Tomorrow, the United Nations International Holocaust Remembrance Day marks 75 years since the Red Army liberated the Auschwitz-Birkenau Concentration Camp.

Holocaust Centre chair Deborah Hart said today’s commemoration come at a time when the Jewish community and many other ethnic minorities are anxious about growing racism in New Zealand and around the world.

“This hatred is fed by old stereotypes and newer prejudices. The horrific attack on Christchurch mosques was felt deeply by the Jewish community. When police closed Synagogues on the Sabbath for the first time in New Zealand’s history the following day, Jewish people gathered in homes and prayed for their Muslim whanau.
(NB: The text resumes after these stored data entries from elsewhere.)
Calculated properties

With DFT-r2SCAN, we obtain for sodium deposited on In2AsP (001) an interfacial energy σ of -0.69 J/m^2. With DFT-r2SCAN, we obtain for CuAl deposited on aluminum nitride (0001) an interfacial energy σ of 1.96 J/m^2. With DFT-r2SCAN, we obtain for LaIr2 deposited on β-Ga2O3 (100) an interfacial energy σ of -1.41 J/m^2. With DFT-r2SCAN, we obtain for CuTe on AlN(0001) an interfacial energy σ of 1.85 J/m^2. With DFT-r2SCAN, we obtain for VIr deposited on germanium (110) an interfacial energy σ of 0.80 J/m^2. With DFT-r2SCAN, we obtain for Ca2In deposited on zinc oxide (000-1) an interfacial energy σ of -4.00 J/m^2. Calculations on Pd2As deposited on silicon (110) with DFT-r2SCAN yield an interfacial energy σ of -0.20 J/m^2. Calculations on ZrAl3 on Ge(110) with DFT-r2SCAN yield an interfacial energy σ of 0.95 J/m^2. Calculations on CoGa on AlN(000-1) with DFT-r2SCAN yield an interfacial energy σ of 1.54 J/m^2. With DFT-r2SCAN, we obtain for Pd2Ga deposited on silicon (110) an interfacial energy σ of 0.25 J/m^2. With DFT-r2SCAN, we obtain for Au2Ga on BeTe(001) an interfacial energy σ of 0.49 J/m^2. Calculations on calcium digermanide deposited on zinc oxide (000-1) with DFT-r2SCAN yield an interfacial energy σ of -3.03 J/m^2. Calculations on Pt2Ga3 deposited on 4H-SiC (0001) with DFT-r2SCAN yield an interfacial energy σ of 1.39 J/m^2. With DFT-r2SCAN, we obtain for Ti3Au on c-BN(110) an interfacial energy σ of 2.80 J/m^2. Calculations on Sc3Si5 on InP(001) with DFT-r2SCAN yield an interfacial energy σ of 0.13 J/m^2. Calculations on PtSb deposited on 6H-SiC (0001) with DFT-r2SCAN yield an interfacial energy σ of 0.89 J/m^2.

First-principles data

We ran r2SCAN on the substitutional Mo-Cl pair (both on Cu sites) in Cu (Fm-3m) (108-site supercell, 4.56 Å apart, on lattice sites 4.37 Å apart, sharing 2 host neighbours) and found that its shortest Cl-Cu distance is 2.49 Å and its displacement of Cl off the lattice site is 0.18 Å.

First-principles data

Compound	Space group	Case	Method	Calculated smallest direct gap [eV]
C14H12N2S4	P-1, triclinic	at 2 GPa	M06	2.298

Formula & Symmetry & System & Functional & Remark & Result & experiment \\
\hline
Cu2MgTiS4 & P-42m & - & DFT-r2SCAN & - & net magnetic moment μ 0.0 μB/atom & - \\
Ti$_2$GeN & P6$_3$/mmc & - & DFT-r2SCAN & - & density ρ 5.94 g/cm³; energy relative to competing phases 24 meV per atom; atomisation energy per atom 5.81 eV per atom; electronic DOS g(E$_F$) 0.50 per eV per atom & - \\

“Today as we remember the murder of six million Jews – including 1.5 million Jewish children – the lessons of the Holocaust are more important than ever. Remembering the Holocaust teaches us we must fight antisemitism, intolerance and hatred through education.”

Deborah Hart said a recent report on freedom of religion or belief released by UN Special Rapporteur Ahmed Shaheed “stresses that antisemitism if left unchecked by governments, poses risks not only to Jews but also to members of other minority communities”.

Prime Minister Jacinda Ardern will attend tomorrow’s commemoration service in Auckland where she will have the opportunity to meet with some of New Zealand’s remaining survivors.

Jacinda Ardern said the Holocaust teaches us that we must reject bigotry and hatred.

“There is a unifying power of interfaith and intercultural understanding, which we saw after March 15. We know the danger of seeing people based on what they look like, and what religion they are.

“We must look at one another with humanity and kindness. We must counter acts of brutality and violence with compassion and empathy,” she said.

Holocaust survivor Bob Narev says the hardest obstacle for many survivors was trying to resume a normal life after such a horrific experience.

“My thoughts have been with the Christchurch Muslim community since March 15. Only together as a country, can we fight racial hatred.

“It is too easy for commemorations to become perfunctory. We must ensure that International Holocaust Remembrance Day is both a commemoration and an expression of commitment.

We must seize opportunities for New Zealand to ensure that its dedication to fighting antisemitism and all forms of racism is more than just a moral stance and must also be reflected in our actions,” Bob Narev said.